On this appeal, the defendant contends that his plea of guilty should be vacated since he whs not advised, at the taking of the plea, of his rights to testify on his own behalf and to have the jury’s verdict be unanimous before he could be convicted. Having failed either to move to withdraw his plea on this ground *763prior to the imposition of sentence or subsequent thereto pursuant to CPL 440.10, the defendant has not preserved for appellate review the sufficiency of the plea allocution (see, CPL 470.05 [2]; People v Hoke, 62 NY2d 1022; People v Pellegrino, 60 NY2d 636; People v Mattocks, 100 AD2d 944; People v Ortiz, 105 AD2d 809). In any event, were we to review this issue in the interest of justice, vacatur would not be required inasmuch as the allocution satisfied the requirements of People v Harris (61 NY2d 9; see, People v Velasquez, 107 AD2d 726).

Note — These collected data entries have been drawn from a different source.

Calculated properties

## CrCuAl(100) surface [No. 129], 8.8 Å thin film
HSE06 results
remark: doubtful: it includes the strain energy of another functional's geometry
surface energy σ: 2.39 J/m2

## LiNbO3-type LiReO3(11-20) surface, 5.1 Å thin film
r2SCAN+rVV10 results
remark: doubtful: it includes the strain energy of another functional's geometry
surface energy σ: 1.48 J/m2

## Ni3Sb2As2 [P21/c], (010) surface, 12.7 Å film
HSE06 results
remark: doubtful: it includes the strain energy of another functional's geometry
surface energy σ: 0.83 J/m2

## Ti2As(001) surface [No. 62], 8.1 Å thin film
HSE06 results
remark: doubtful: it includes the strain energy of another functional's geometry
surface energy σ: 1.85 J/m2

## Pb3SSe2(11-20) surface [No. 164], 4.3 Å thin film
MACE-MPA-0 (machine-learned potential) results
surface energy σ: 0.17 J/m2

## Sr2Pt4Si3(100) surface [No. 119], 6.2 Å thin film
WC results
remark: doubtful: it includes the strain energy of another functional's geometry
surface energy σ: 1.33 J/m2

## CsAlTe2(100) surface [No. 15], 11.1 Å thin film
sX-LDA results
remark: doubtful: it includes the strain energy of another functional's geometry
surface energy σ: 0.18 J/m2

## MnNiN2(110) surface [No. 122], 9.0 Å thin film
PBEsol results
surface energy σ: 1.48 J/m2

## NiAs-type cobaltous sulfide(10-10) surface [No. 194], 11.4 Å thin film
LDA results
remark: doubtful: it includes the strain energy of another functional's geometry
surface energy σ: 0.81 J/m2

## AuPd2InSn2 [P-3m1], (10-10) surface, 4.0 Å film
r²SCAN results
surface energy σ: 0.61 J/m2

## V11Fe [Immm], (001) surface, 12.4 Å film
SevenNet-l3i5 (machine-learned potential) results
surface energy σ: 2.43 J/m2

## Rh5Ni4(001) surface [No. 139], 3.6 Å thin film
r²SCAN results
remark: doubtful
surface energy σ: 2.41 J/m2

## trimagnesium dinitride(10-10) surface [No. 194], 6.0 Å thin film
SevenNet-0 (machine-learned potential) results
surface energy σ: 1.08 J/m2

## Pb2AuI7(100) surface [No. 2], 8.6 Å thin film
r²SCAN results
surface energy σ: 0.10 J/m2

## Ag2CuAl2(10-11) surface [No. 166], 9.9 Å thin film
PET-OMat-S (machine-learned potential) results
surface energy σ: 0.90 J/m2

## Mg2ScSn3(100) surface [No. 65], 6.7 Å thin film
MACE-MPA-0 (machine-learned potential) results
surface energy σ: 0.64 J/m2

## IrRh2CoAl4(11-20) surface [No. 166], 6.2 Å thin film
SevenNet-0 (machine-learned potential) results
surface energy σ: 1.99 J/m2

## Ta2W [I4/mmm], (001) surface, 4.9 Å film
PBEsol results
surface energy σ: 3.00 J/m2

## Mo2CoB2(100) surface [No. 71], 6.3 Å thin film
MACE-MPA-0 (machine-learned potential) results
surface energy σ: 3.68 J/m2

## Nb5Te(010) surface [No. 65], 13.7 Å thin film
r²SCAN results
surface energy σ: 2.88 J/m2

## MgZnGa(010) surface [No. 12], 8.5 Å thin film
HSE06 results
remark: doubtful: it includes the strain energy of another functional's geometry
surface energy σ: 0.81 J/m2

## NiGe4(101) surface [No. 125], 7.6 Å thin film
r²SCAN results
remark: doubtful
surface energy σ: 0.53 J/m2

## Y2Sc4Sn3O2 [I4/mmm], (101) surface, 4.3 Å film
HISS results
remark: doubtful: it includes the strain energy of another functional's geometry
surface energy σ: 1.18 J/m2

## Mo2RhNi(110) surface [No. 47], 11.0 Å thin film
LDA results
remark: doubtful: it includes the strain energy of another functional's geometry
surface energy σ: 2.81 J/m2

Nor is there any merit to the defendant’s claim that his sentence, which was imposed in accordance with the plea agreement (see, People v La Lande, 104 AD2d 1052; People v Nelson, 104 AD2d 1055; People v Kazepis, 101 AD2d 816), was unduly harsh and excessive. Moreover, we find no basis to modify the sentence in the interest of justice (see, People v Suitte, 90 AD2d 80). Gibbons, J. P., Weinstein, Brown and Eiber, JJ., concur.